In France, between 6 and 8 years are needed in order to develop a wind farm project, while between 2 and 4 years are needed in Germany. Therefore, what could be the possible reasons explaining this situation in France, whose wind energy sector development is “lagging behind”, and which solutions exist to solve this problem?
In 2017, France counted 6600 wind turbines (12 Gigawatts), while Germany had installed 27270 wind turbines (50 Gigawatts). This observation is even more striking if we consider offshore wind turbines, with 4108 Megawatts of offshore wind turbines installed in Germany while no wind turbine produces electricity near the French coasts. And this is the case despite the fact that France has the second wind power potential in Europe.
Then, which are the major factors that could have led to such important differences between France and Germany, and which solutions could be implemented in order to solve those problems? It turns out that these are mainly due to the impact of national law on the one hand and the local social acceptability of projects on the other hand.
The national right
First of all, it is the national right which can be an obstacle (or on the contrary, as in Germany, a help) for the development of the wind energy. In France, the strict (and at the same time very unstable) legal framework can be considered as a burden for the creation of new wind power projects. The complexity and the length of the French administrative procedures also contribute to the fact that wind power projects are particularly difficult to carry out.
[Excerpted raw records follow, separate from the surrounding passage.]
# Estimates from a network trained on simulations for materials that may not exist (not calculations)

Calculations on barium incorporated on the cesium sublattice (BaCs) in CdCs4Sb2 (space group R-3m) with ML-HSE06 (remark: further charges may be stable) yield a transition level above valence band (+1/0) of 1.30 eV.
With ML-r²SCAN with HSE06 band edges, we obtain for interstitial S in PbZnS2 (space group Pmc21) (remark: further charges may be stable) a transition level above valence band (+1/0) of 0.39 eV.
With ML-r²SCAN with HSE06 band edges, we obtain for a beryllium vacancy defect (VBe) in BeMnCaP2 (space group P3m1) (remark: further charges may be stable) a transition level above valence band (+1/0) of 0.08 eV.
Calculations on arsenic on the indium site (AsIn) in InAsO4 (space group Cmcm) with ML-HSE06 (remark: further charges may be stable) yield a transition level above valence band (+1/0) of 1.76 eV.
With ML-HSE06, we obtain for vanadium incorporated on the magnesium sublattice in Mg2CaN2 (space group P-3m1) (remark: further charges may be stable) a transition level above valence band (+1/0) of 2.51 eV.
Calculations on the hydrogen interstitial (H_i) in Mo4La3O16Br (space group P-1) with ML-r²SCAN with HSE06 band edges (remark: further charges may be stable) yield a transition level above valence band (+1/0) of 2.73 eV.
Calculations on the iron interstitial (Fe_i) in WZnO3F2 (space group Cmcm) with ML-r²SCAN with HSE06 band edges (remark: further charges may be stable) yield a transition level above valence band (+1/0) of 4.45 eV.
With ML-HSE06, we obtain for tellurium on the cadmium site (TeCd) in ordered CdTe0.5S0.5 (space group Cm) (remark: further charges may be stable) a transition level above valence band (+1/0) of 0.58 eV.
With ML-HSE06, we obtain for N on C's site in CN (space group P63mc) (remark: further charges may be stable) a transition level above valence band (+1/0) of 3.17 eV.
Calculations on interstitial H in LuNbO4 (space group C2/c) with ML-DD-RSH-CAM (remark: further charges may be stable) yield a transition level above valence band (+1/0) of 4.59 eV.
With ML-r²SCAN with HSE06 band edges, we obtain for an oxygen self-interstitial (O_i) in WMgO4 (space group P2/c) (remark: further charges may be stable) a transition level above valence band (+1/0) of 1.40 eV.
With ML-r²SCAN+rVV10 with HSE06 band edges, we obtain for the hydrogen interstitial (H_i) in ordered Hg0.75Cd0.25S (space group Pmn21) (remark: further charges may be stable) a transition level above valence band (+1/0) of 0.86 eV.
With ML-HSE06, we obtain for germanium on the indium site (GeIn) in In2CdGeAs4 (space group I-42m) (remark: further charges may be stable) a transition level above valence band (+1/0) of 0.47 eV.
Calculations on carbon incorporated on the oxygen sublattice (CO) in orthorhombic RhLaO3 with ML-HSE06 (remark: further charges may be stable) yield a transition level above valence band (+1/0) of 0.86 eV.
Calculations on nitrogen incorporated on the oxygen sublattice (NO) in MgBaO2 (space group Cmcm) with ML-r²SCAN with HSE06 band edges (remark: further charges may be stable) yield a transition level above valence band (+1/0) of 1.20 eV.
Calculations on fluorine incorporated on the tellurium sublattice (FTe) in SiTeS (space group C2/m) with ML-r²SCAN+rVV10 with HSE06 band edges (remark: further charges may be stable) yield a transition level above valence band (+1/0) of 0.97 eV.
With ML-r²SCAN with HSE06 band edges, we obtain for a strontium self-interstitial (Sr_i) in SrCaSi (space group Pnma) (remark: further charges may be stable) a transition level above valence band (+1/0) of 0.80 eV.
With ML-r²SCAN with HSE06 band edges, we obtain for a phosphorus vacancy defect (VP) in TaSr2P3 (space group C2/c) (remark: further charges may be stable) a transition level above valence band (+1/0) of 1.19 eV.
Calculations on interstitial H in InO (space group I4/mmm) with ML-HSE06 (remark: further charges may be stable) yield a transition level above valence band (+1/0) of 1.60 eV.
Calculations on selenium incorporated on the chlorine sublattice (SeCl) in BeCl2 (space group Ibam) with ML-r²SCAN+rVV10 with HSE06 band edges (remark: further charges may be stable) yield a transition level above valence band (+1/0) of 1.59 eV.
With ML-r²SCAN+rVV10 with HSE06 band edges, we obtain for sulfur on the beryllium site (SBe) in Be3TeS2 (space group Fdd2) (remark: further charges may be stable) a transition level above valence band (+1/0) of 0.75 eV.
Calculations on the hydrogen interstitial (H_i) in VSr2N3 (space group C2/c) with ML-DD-RSH-CAM (remark: further charges may be stable) yield a transition level above valence band (+1/0) of 2.09 eV.
With ML-DD-RSH-CAM, we obtain for ytterbium incorporated on the lithium sublattice (YbLi) in antifluorite Li2O (remark: further charges may be stable) a transition level above valence band (+1/0) of 7.76 eV.
Calculations on vanadium incorporated on the carbon sublattice in C14H13NO7 (space group P21) with ML-r²SCAN with HSE06 band edges (remark: further charges may be stable) yield a transition level above valence band (+1/0) of 1.72 eV.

Then, could Germany be an example to be followed by France? It turns out that Germany has some advantages to attract wind power project developers, such as certain planning documents and a privileged administrative regime that have been created in order to permit the development of wind power. The German model has largely inspired France: this led to some reforms in order to simplify the French legal framework (and to others reforms that are still under discussion today in order to facilitate the expansion of wind power).
The local social acceptability
Secondly, it is the local social acceptability of a wind energy project that can be considered as an obstacle to the development of wind energy, as demonstrated by the huge number of legal actions taken against wind power projects, particularly in France. As a consequence, solutions have been implemented (among other things) in order to avoid improper claims, in France as well as in Germany.
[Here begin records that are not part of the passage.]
Q: What does ML-DFT (r2SCAN) give for NiRh4Ge5 (space group P4/mmm)?
A: The σ_abs/V for a small spherical nanoparticle in water at λ = 700–1350 nm is 5.6 μm²/μm³.

Task: estimate the ML-DFT (r2SCAN) result for tetragonal La2NbAu3Ge4 (space group P-4m2, tetragonal).
Answer: σ_abs/V for a small spherical nanoparticle in water at λ = 700–1350 nm 4.8 μm²/μm³

Q: What does ML-DFT (r2SCAN) give for orthorhombic InRhAs (space group Pnma, orthorhombic)?
A: The σ_abs/V for a small spherical nanoparticle in water at λ = 700–1350 nm is 5.5 μm²/μm³.

Q: What does ML-r2SCAN+rVV10 give for tetragonal ZrSn4 (space group I-42m, tetragonal)?
A: The σ_abs/V for a small spherical nanoparticle in water at λ = 700–1350 nm is 3.2 μm²/μm³.

Task: estimate the ML-DFT (r2SCAN) result for tetragonal Rh4Cu3Ge (space group I4/mmm, tetragonal).
Answer: σ_abs/V for a small spherical nanoparticle in water at λ = 700–1350 nm 5.2 μm²/μm³

Q: What does ML-DFT (r2SCAN) give for tetragonal LaAg2GaAs (space group P4/nmm, tetragonal)?
A: The σ_abs/V for a small spherical nanoparticle in water at λ = 700–1350 nm is 7.1 μm²/μm³.

Q: What does ML-DFT (r2SCAN) give for monoclinic YPd3As2 (space group C2/m, monoclinic)?
A: The σ_abs/V for a small spherical nanoparticle in water at λ = 700–1350 nm is 6.4 μm²/μm³.

Q: What does ML-DFT (r2SCAN) give for monoclinic Cu2Zn3Ge (space group C2/m, monoclinic)?
A: The σ_abs/V for a small spherical nanoparticle in water at λ = 700–1350 nm is 3.0 μm²/μm³.

Task: estimate the ML-DFT (r2SCAN) result for orthorhombic Mg2Ag3Al2 (space group Pbcm, orthorhombic).
Answer: σ_abs/V for a small spherical nanoparticle in water at λ = 700–1350 nm 3.4 μm²/μm³

Q: What does ML-DFT (r2SCAN) give for orthorhombic Rb2AsRu2O7 (space group Cmcm, orthorhombic)?
A: The σ_abs/V for a small spherical nanoparticle in water at λ = 700–1350 nm is 5.5 μm²/μm³.

Q: What does ML-DFT (r2SCAN) give for Ba4AgAl (space group P-31m)?
A: The σ_abs/V for a small spherical nanoparticle in water at λ = 700–1350 nm is 9 μm²/μm³.

Q: What does ML-DFT (r2SCAN) give for Y2Cu2Al (space group Pm-3m)?
A: The σ_abs/V for a small spherical nanoparticle in water at λ = 700–1350 nm is 5.8 μm²/μm³.

Q: What does ML-DFT (r2SCAN) give for monoclinic Sn8Zn2In (space group C2/m, monoclinic)?
A: The σ_abs/V for a small spherical nanoparticle in water at λ = 700–1350 nm is 1.9 μm²/μm³.

Task: estimate the ML-DFT (r2SCAN) result for orthorhombic Ta3Mn2Ir (space group Cmmm, orthorhombic).
Answer: σ_abs/V for a small spherical nanoparticle in water at λ = 700–1350 nm 3.6 μm²/μm³

Q: What does ML-DFT (r2SCAN) give for trigonal Ta4TeSe7S (space group P3m1, trigonal)?
A: The σ_abs/V for a small spherical nanoparticle in water at λ = 700–1350 nm is 4.3 μm²/μm³.

Task: estimate the ML-DFT (r2SCAN) result for Er8Os5Cu3 (space group Pmm2).
Answer: σ_abs/V for a small spherical nanoparticle in water at λ = 700–1350 nm 4.6 μm²/μm³

Q: What does ML-DFT (r2SCAN) give for BaSc2Ti2 (space group Fm-3m)?
A: The σ_abs/V for a small spherical nanoparticle in water at λ = 700–1350 nm is 5.3 μm²/μm³.

Q: What does ML-DFT (r2SCAN) give for cubic Gd4CAs2Se (space group Pm-3m, cubic)?
A: The σ_abs/V for a small spherical nanoparticle in water at λ = 700–1350 nm is 5.4 μm²/μm³.

Task: estimate the ML-DFT (r2SCAN) result for orthorhombic YGeGa4 (space group Pmma, orthorhombic).
Answer: σ_abs/V for a small spherical nanoparticle in water at λ = 700–1350 nm 2.5 μm²/μm³

Q: What does ML-DFT (r2SCAN) give for monoclinic Sc7Se8 (space group C2/m, monoclinic)?
A: The σ_abs/V for a small spherical nanoparticle in water at λ = 700–1350 nm is 26 μm²/μm³.

Q: What does ML-DFT (r2SCAN) give for Re8Ga4CP3 (space group P-42m)?
A: The σ_abs/V for a small spherical nanoparticle in water at λ = 700–1350 nm is 3.7 μm²/μm³.

Q: What does ML-DFT (r2SCAN) give for Tb4In9Sn3Ir8 (space group P-6)?
A: The σ_abs/V for a small spherical nanoparticle in water at λ = 700–1350 nm is 5.4 μm²/μm³.

Q: What does ML-DFT (r2SCAN) give for orthorhombic Ni3Cu2Au (space group Cmmm, orthorhombic)?
A: The σ_abs/V for a small spherical nanoparticle in water at λ = 700–1350 nm is 4.4 μm²/μm³.

Q: What does ML-DFT (r2SCAN) give for tetragonal Zn2Ga4Cu3Ag3 (space group P4/mmm, tetragonal)?
A: The σ_abs/V for a small spherical nanoparticle in water at λ = 700–1350 nm is 1.9 μm²/μm³.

It also turned out that involving the citizen in the project is particularly effective in order to avoid those legal actions taken against wind farms projects. As a result, a social, financial and organizational innovation which is the citizen involvement in the financing phase of the wind power project has appeared in Germany (and later in France). In fact, a lot of energy cooperatives have been created by citizens in Germany, leading to a better acceptance of wind energy projects and less legal actions against projects.
This new mean will be maybe the future solution to ensure the positive acceptance of wind power projects by the population, and thus lead to a significant time saving for wind farm developers.